Baldessari served on Americans for the Arts’ Artists Committee, and in 2005 was awarded the Lifetime Achievement Award at the National Arts Awards, presented to him by Jan Debbaut, who curated one of the first touring retrospective exhibitions of Baldessari's work in 1981. Baldessari was also the featured artist at the National Arts Awards in 2018, which showcased Two Suitcases (Blue)/Six Advocates (1990) and I Will Not Make Any More Boring Art (1973).

Baldessari’s prolific career spanned seven decades. Born on June 17, 1931, in National City, California, Baldessari showed interest in the arts as a young boy. His schoolteachers acknowledged his natural artistic abilities, often picking him to do murals and special projects. That recognition gave him the courage to pursue art, although his father worried it wasn’t a financially practical career. Baldessari received a master’s degree in art in 1957 from what is now San Diego State University and taught art classes in San Diego-area public schools for a decade before landing a position as an assistant professor of art at San Diego State. As one of the founding faculty members of the California Institute of the Arts and a member of the Fine Arts faculty of the University of California, Los Angeles, Baldessari served as a mentor for a multitude of artists, curators, and critics working today.

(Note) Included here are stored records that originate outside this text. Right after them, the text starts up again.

## HfSSe (P21/m), isolated sheet, 2 ML
PW91 results
remark: doubtful: it includes the strain energy of another functional's geometry
cleavage energy: -0.02 J/m²

## NbC (I4/mmm), boron at the carbon position, (001)-oriented, in-plane biaxial strain of +1.6%, 1 of 16 sites doped
GGA-PBE results
density of states within about 0.4 eV of the Fermi level: 0.387 states/eV per atom

## Sn2Ge2Se3S5, isolated sheet
PET-OMat-S (machine-learned potential) results
energy of mixing from SnGeSe4 and SnGeS4 as such sheets: 0.550 meV/atom

## AuCuAl2(100) slab (P21/m), 6.2-Å-thick slab
LDA results
remark: doubtful: it includes the strain energy of another functional's geometry
surface energy: 1.41 J/m²

## WGeSi (I4mm)
GGA-PBEsol results
volume: 14.1 Å³ per atom

## CsBaI3(010) slab (Pnma), 7.9-Å-thick slab
GGA-PBEsol results
ionization potential: 5.49 eV

## C38-type MnAlGe, cobalt at the manganese position, 25% Co doping
WC results
density of states within about 0.4 eV of the Fermi level: 0.499 states/eV per atom
spin polarisation near the Fermi level: -30.43 %
net spin moment of the cell: 4.27 μB
largest spin moment on one atom: 1.645 μB

## CdHg2Te3, (010) film, about 14 Å thick ({110} on the underlying cubic axes)
r²SCAN results
ionization potential: 5.24 eV

## MoCr2Si6 (C222), neutral antisite chromium on the molybdenum sublattice, 36-atom supercell, elemental reference states
TPSS results
remark: doubtful: it includes the strain energy of another functional's geometry
defect formation energy: 0.23 eV

## Al, (111) film, about 12 Å thick
PBE+D3 results
remark: doubtful: the k-mesh, or the interpolation on it, may be too coarse
density of states within about 0.2 eV of the Fermi level: 0.474 states/eV per atom

## CaAl2Si2, slab model of the (11-20) surface, t ≈ 8 Å, outermost Ca atoms replaced with Mg
HSE results
calculated smallest direct gap: 0.665 eV

## RuCo2, (100) film, about 9 Å thick ({10-12} on the underlying hexagonal axes)
r²SCAN results
calculated band gap: 0.00 eV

Simulation summary

Task: estimate the HSE06@PBE result for AlGaO₃ (aluminum gallium oxide) (R3c).
Answer: calculated minimum direct band gap 6.152 eV
Measurements on AlGaO3 (alloy, R-3c) find a band gap of 6.45 eV (film, XPS energy-loss onset).

Task: estimate the GW (G₀W₀@PBE) result for ordered Sn₀.₂₅Si₀.₇₅ (P4̄m2) (+0.75% [110] uniaxial strain).
Answer: calculated minimum direct band gap 0.847 eV

Task: estimate the HSE06@PBE result for ordered Sn₀.₂₅Ge₀.₅Si₀.₂₅O₂ (C2/m) (+0.5% (001) biaxial strain).
Answer: calculated minimum direct band gap 3.734 eV

Task: estimate the HSE06 hybrid DFT result for HfZr3O8 (C222) (+0.75% biaxial strain in the (001) plane).
Answer: calculated minimum direct band gap 5.673 eV

Q: What does DFT (PBE) give for 24R-ZnS (-1.5% (112̄0) biaxial strain)?
A: The calculated minimum direct band gap is 2.069 eV.
When unstrained ZnS (β, zincblende, F-43m) is measured, the band gap is 3.84 eV.

Q: What does GW (G₀W₀@PBE) give for HfSiO₄ (P4̄m2)?
A: The calculated minimum direct band gap is 3.901 eV.

Q: What does HSE06@PBE give for Ba₂OBr₂ (Cmmm)?
A: The calculated minimum direct band gap is 4.768 eV.

Q: What does GLLB-SC give for rutile MgF₂ (P4₂/mnm) (at p = 2.5 GPa)?
A: The calculated minimum direct band gap is 12.93 eV.
When MgF2 (P42/mnm) at ambient pressure is measured, the band gap is 12.4 eV (reflectance).

Q: What does WC give for Pb₂SiSe₄ (P2₁/c) (+2% [001] uniaxial strain)?
A: The calculated minimum direct band gap is 1.709 eV.

Task: estimate the HSE06@PBE result for In₂NCl (Pmn2₁).
Answer: calculated minimum direct band gap 1.623 eV

Q: What does LDA (VWN) give for ferroelectric LiNbO₃ (R3c) (-3% [11̄00] uniaxial strain)?
A: The calculated minimum direct band gap is 3.495 eV.
As measured, unstrained LiNbO3 (R3c) has a smallest direct gap of 4.3 eV (single crystal, 298 K, direct transition).

Task: estimate the PW91 result for Hf3SiO8 (P2/m).
Answer: calculated minimum direct band gap 3.076 eV

Task: estimate the DFT (PBEsol) result for a sheet of ZnBi2Te4.
Answer: calculated minimum direct band gap 0.999 eV

Q: What does HSE06@PBE give for BaSrZrPbO₆ (F4̄3m)?
A: The calculated minimum direct band gap is 4.321 eV.

Q: What does HSE06@PBE give for In₃Ga₃WO₁₂ (indium gallium tungsten oxide) (R3) (-2% (0001) biaxial strain)?
A: The calculated minimum direct band gap is 3.773 eV.

Task: estimate the HSE06@PBE result for Pb₂BiTaO₆ (lead bismuth tantalum oxide) (Pmm2).
Answer: calculated minimum direct band gap 2.601 eV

| formula | symmetry | method | result |
|---|---|---|---|
| Zr₂V₃Ir | P6₃/mmc | r2SCAN | cell volume per atom 16.5 Å³/atom |
| Cs₂MgBr₄ | I4/mmm | HSE06 | calculated band gap 5.00 eV |
| KZrTe₂ | R3m | r²SCAN+rVV10 | formation energy from the elements -1.17 eV atom⁻¹ |
| In2CrTe4 | I4/m | r2SCAN | maximum local moment m_max 3.76 μ_B; magnetisation μ_0M 0.00 T; ferromagnetic stabilization energy relative to the lowest competing magnetic order -1 meV per magnetic atom |
| BiNbSiO₆ | P312 | r2SCAN | density 6.49 g/cm^3; E_hull (compound itself excluded from the hull) 123 meV/atom; cohesive energy per atom 5.80 eV atom⁻¹ |
| BeGaBS₄ | P1 | HSEsol | cell volume per atom 21.0 Å³/atom |
| K₃Fe₄Cl₁₂ | Pm | r²SCAN+U+rVV10 | formation energy from the elements -1.50 eV atom⁻¹ |
| Li₂OsIr₃ | P6₃/mmc | r2SCAN | elastic shear modulus 87 GPa; modulus of elasticity 225 GPa |
| NaAuCO3 | P63/mcm | r2SCAN | calculated lowest direct bandgap 1.75 eV |
| Cs₂RbYF₆ | C2/c | r2SCAN | calculated band gap 6.96 eV |
| NaClO4 | I41/a | PBE0 | calculated band gap 8.25 eV |
| EuTa2O6 | P-31m | PBE | calculated band gap 0.26 eV |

r²SCAN with HSE06 band edges predicts that a ruthenium interstitial in monoclinic ordered In0.125Al0.875N (Cm, No. 8) (an ordered alloy) (remark: a lower state may be missing; less sure for a partly filled d or f shell; a charge may not be stable; the host's gap may be too narrow; not converged with the cell's size) has a transition level ε(-/2-) measured from the VBM of 4.46 eV and a transition level ε(-/2-) measured down from the CBM of 0.08 eV. DD-RSH-CAM gives antimony at the lead position in rhombohedral ordered PbZr0.5Ti0.5O3 (R3m, No. 160) (on the 3a site with 9 O neighbours at a mean 2.77 Å) (remark: this method missed its lab check) a transition level ε(3+/+) measured from the VBM of 0.88 eV, a transition level ε(3+/+) measured down from the CBM of 3.51 eV, a transition level ε(+/0) measured from the VBM of 3.30 eV and a donor ionization energy (+/0) of 1.08 eV.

Initially a painter, Baldessari began to incorporate texts and photography into his canvases in the mid-1960s. In 1970 he began working in printmaking, film, video, installation, sculpture, and photography. He explored language and mass media culture in text-and-image paintings and photo compositions derived from film stills, magazines, and other sources. His work was widely celebrated as both thought-provoking and humorous – some of his most iconic works featured colorful dots pasted over subjects' faces in portraits and found photographs – and has been featured in more than 300 solo exhibitions and in more than 1,000 group exhibitions around the world. Baldessari continued to produce art until very recently. Between 2009 and 2011, a major retrospective of his work, "Pure Beauty," showed at a number of leading art institutions, including London's Tate Modern, the Los Angeles County Museum of Art, and the Metropolitan Museum of Art in New York.

In 2008, to encourage further awareness of the importance of the arts during the presidential election, Americans for the Arts Action Fund commissioned an original, limited-edition poster from Baldessari. The poster featured repeated images of ears, imploring voters and elected officials to: “Listen. Reflect. Choose. Vote.” The work was made available at the Democratic and Republican national conventions. At the time, Baldessari commented, “This poster serves as a call to action. The message is for both the voters and the politicians: take time to listen and reflect on the issues and make your voice heard this election year.”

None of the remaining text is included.